**Work to complete:**
1/ Check the passage about the 2025 engine rules meeting and decide whether it agrees with each of these statements: (a) Audi's chairman is one of the people representing the VW Group. (b) Red Bull is less eager than the manufacturers to limit development costs. (c) Jean Todt will be there for the FIA. Give a yes or no for each, along with the deciding words quoted exactly from the passage.
2/ According to the passage about the 2025 engine rules meeting, whose division will field its own Honda-based PU from next season?

**Provided passage:**
::::
The hope is that the 2025 rules will encourage new OEMs and specifically the VW Group to enter the sport, with one source describing the meeting as a "last chance" to convince the German giant to finally make a commitment.

The manufacturer CEOs/chairmen taking part include John Elkann (Ferrari), Luca de Meo (Alpine/Renault) and Ola Kallenius (Mercedes), while the VW Group will be represented by Audi chairman and overall group R&D head Markus Duesmann, and by Porsche CEO Oliver Blume.

Dietrich Mateschitz, whose Red Bull Powertrains division will field its own Honda-based PU from next season, has also been invited to attend.

Also present will be Stefano Domenicali and Ross Brawn for F1, and Jean Todt for the FIA.

The debate will revolve around the balance between combustion engines and hybrid power, and the role of sustainable fuels.

Red Bull's entry as an engine supplier has added a new dynamic to discussions as the company has no reason to push for road relevance, and obviously is even keener than the manufacturers to keep a lid on development costs.
::::
**Available data:**
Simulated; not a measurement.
{"formula": "SrHg2O2Cl2", "space_group": "P2_1/c", "property": "point defect", "of": {"defect": "Li on Sr's site"}, "method": {"name": "r²SCAN supercell at one k-point, searched from several starting structures in PBEsol, corrected for its size, and set against HSE06's band edges", "program": "VASP 6.6.1, with our DFT code for the band edges and the permittivity, and pydefect 0.10.1 for the correction", "known_error": "Twenty-four acceptors' levels were 0.26 eV from measured ones on average, and mostly too deep, and localised holes were up to 0.8 eV too deep; formation energies were 0.5 eV off for Schottky and Frenkel pairs, nearly all in halides, and a like calculation of neutral oxygen vacancies was 0.8 eV off."}, "notes": ["Charges from +1 to −1 were calculated, in a supercell of 56 atoms whose images lie 10.9 Å apart. There, at one mean-value k-point, away from Γ, VASP relaxed nine defect structures with PBEsol, and then, with r²SCAN, the best at each charge that the defect held. A relaxation stops, often at its first step in the second functional, once it is predicted to gain under 4 meV more in the first or 8 meV in the second, and that gain is counted. One that runs out of steps may have up to 50 meV left. The size correction (after Kumagai and Oba) uses a static permittivity of 9.7 to 10.9 by axis.", "The remaining notes are on the crystal's structure and ground state.", "The gap in r²SCAN is typically 20 to 30% too narrow, by our tests."], "caution": "Some of these results are doubtful; see the notes after them.", "structure": {"cell": {"a": 8.297, "b": 7.103, "c": 11.597, "beta": 122.32}, "sites": [["Sr", "4e", 0.1523, 0.1236, 0.3752], ["Hg", "4e", 0.233, 0.5629, 0.6051], ["Hg", "4e", 0.397, 0.6696, 0.3658], ["O", "4e", 0.1522, 0.6827, 0.7288], ["O", "4e", 0.3266, 0.0767, 0.9972], ["Cl", "4e", 0.0924, 0.1777, 0.6273], ["Cl", "4e", 0.4572, 0.6024, 0.1137]], "relaxed_in": "r²SCAN", "starting_structure": "a calculated one from the Materials Project"}, "values": {"host_band_gap_eV": 3.08, "stable_charges": [0, -1], "further_charges_may_be_stable": true, "transition_levels": [{"charges": "0/-1", "above_valence_band_eV": 1.02, "below_conduction_band_eV": 2.06, "kind": "hole localised at the defect"}], "formation_energy_with_fermi_level_at_valence_band_top_eV": {"+1": 2.62, "0": 2.17, "-1": 3.19}, "formation_energy_with_fermi_level_in_mid_gap_eV": 1.65, "growth_for_these_energies": {"chemical_potentials_from_elements_at_0_K_eV": {"Li": -2.75, "Sr": -5.72}, "in_equilibrium_with": ["elemental Hg", "solid SrCl₂ from the Materials Project", "solid HgCl from the Materials Project", "solid Li₂HgO₂ from our own calculations"]}, "unpaired_electrons": {"0": 1, "-1": 0}}, "ground_state": {"method": "r²SCAN", "program": "our DFT code", "energy_above_hull_meV_per_atom": 0, "magnetic_order": "none"}, "notes_on_the_results": {"notes": ["Aligned by the mean electrostatic potential, HSE06's valence-band top lies 0.58 eV below r²SCAN's, and its conduction-band bottom 0.34 eV above r²SCAN's, whose gap is 2.16 eV with the supercell's settings. These values leave out spin–orbit coupling, which narrows the ground state's gap by 0.03 eV. Unless it is said below, a deep level stays put while those edges move, so its depth changes by that edge's shift.", "At the level (0/−1) the hole is localised on and around one Hg (one with 2 O neighbours). Its energy is taken from the orbital that it empties, in the distorted cell with that orbital filled, since r²SCAN would spread it out, and moves with the valence-band top from r²SCAN to HSE06. In our tests holes that spread this far over their neighbours came out 0.2 to 0.3 eV too deep in a cell of the usual size. It isn't known whether the defect can turn positive, since no starting structure put a second hole into the first one's distortion.", "At a charge of −1, it has 2 O at 1.93 Å and 2 Cl at 2.55 to 3.33 Å, where Sr had 3 O at 2.54 to 2.76 Å and 5 Cl at 2.94 to 3.24 Å (of which 1 O is now 3.74 Å away and 3 Cl are now 3.51 to 3.83 Å away), and lies 0.9 Å off the site. At a charge of 0 the defect has the localised hole. 31% of its orbital is on one Hg, with 37% in all on two Cl and 23% in all on two O nearby. The Hg's 2 bonds to O, of 2.08 Å, hardly change. At one Cl, the angle between its two bonds opens from 152° to 165°.", "At a charge of +1 it or the atoms near it can rearrange, but the best such structure that was found misses being stable by 0.45 eV where it comes nearest: it has 2 O at 2.04 to 2.30 Å and 1 Cl at 2.44 Å, where Sr had 3 O at 2.54 to 2.76 Å and 5 Cl at 2.94 to 3.24 Å (of which 1 O is now 3.67 Å away and 4 Cl are now 3.71 to 3.75 Å away), and lies 0.9 Å off the site, and 2 O atoms have moved 0.8 to 1.0 Å off their sites, and two O have formed a bond of 1.51 Å.", "By these energies the crystal can't form from Cl₂ and O₂ at 1000 K and 1 bar (−1.20 eV for Cl and −1.10 eV for O), so the growth that needs the least of those gases is taken, whether or not it is the best.", "The following capture's numbers are only for information, and aren't settled, since the carrier is loosely trapped, and in GaN such a one's emission came out 0.8 eV too low. At a charge of 0 the defect can capture an electron from the conduction-band bottom, which frees 2.06 eV. The atoms then move, by 5.4 amu^½ Å in mass-weighted distance, and give 0.90 eV to phonons, so the emission peaks at 1.17 eV. Of that relaxation, 0.28 eV is the correction for the cell's size, mostly for the ions' polarisation beyond it. The motion and its forces are only those within the cell. By the forces that set off that motion, the phonons' mean energy is 33 meV, and so the Huang–Rhys factor is 28. That makes the band 0.40 eV wide at half its height in the cold, and 0.54 eV at 300 K. The two states' parabolas cross 0.38 eV up, which is the classical barrier to capture without light. Any error in HSE06's gap passes into these energies.", "By this method a hole also traps itself in the perfect crystal, by 0.36 eV, so no more than the rest of its depth binds it to the defect.", "Only the nearest neighbours are listed, so longer bonds may be left out. HSE06 often makes so wide a gap too narrow, by a few tenths of an eV or, in the widest, by over 2 eV, so levels may lie further from one edge or both than is given, and one just inside the true gap may be missed. The edges' error also passes into the formation energies of charged states, and of those with a shallow or localised carrier."]}, "run_times": {"this_property": ["Our DFT code, r²SCAN single point (28 atoms, 18 k-points): 21 s on 4 vCPUs (Intel Xeon).", "Our DFT code, HSE06 single point with band energies (28 atoms, 18 k-points, bands at 1 k-point): 3.6 min on 32 vCPUs (Intel Xeon).", "Our DFT code, r²SCAN single point with band energies (28 atoms, 36 k-points, bands at 4 k-points): 13 s on 16 vCPUs (AMD EPYC).", "Our DFT code, r²SCAN DFPT Γ-point phonons, permittivity and Born charges with their ground state (28 atoms, 36 k-points, further k-points of its own for the field's response): 4.4 min on 16 vCPUs (Intel Xeon).", "pydefect, finite-size charge corrections, 18 runs: 2 to 3 s each on 4 vCPUs (AMD EPYC), summing to 41 s.", "Its runs, timed or not, include those on the perfect crystal, and any on an element, but not those behind its hull of competing phases."]}}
::::
**Answer list:**
1/
(a) Yes: "the VW Group will be represented by Audi chairman and overall group R&D head Markus Duesmann"
(b) No: "obviously is even keener than the manufacturers to keep a lid on development costs"
(c) Yes: "Also present will be Stefano Domenicali and Ross Brawn for F1, and Jean Todt for the FIA."

2/ Dietrich Mateschitz's Red Bull Powertrains division.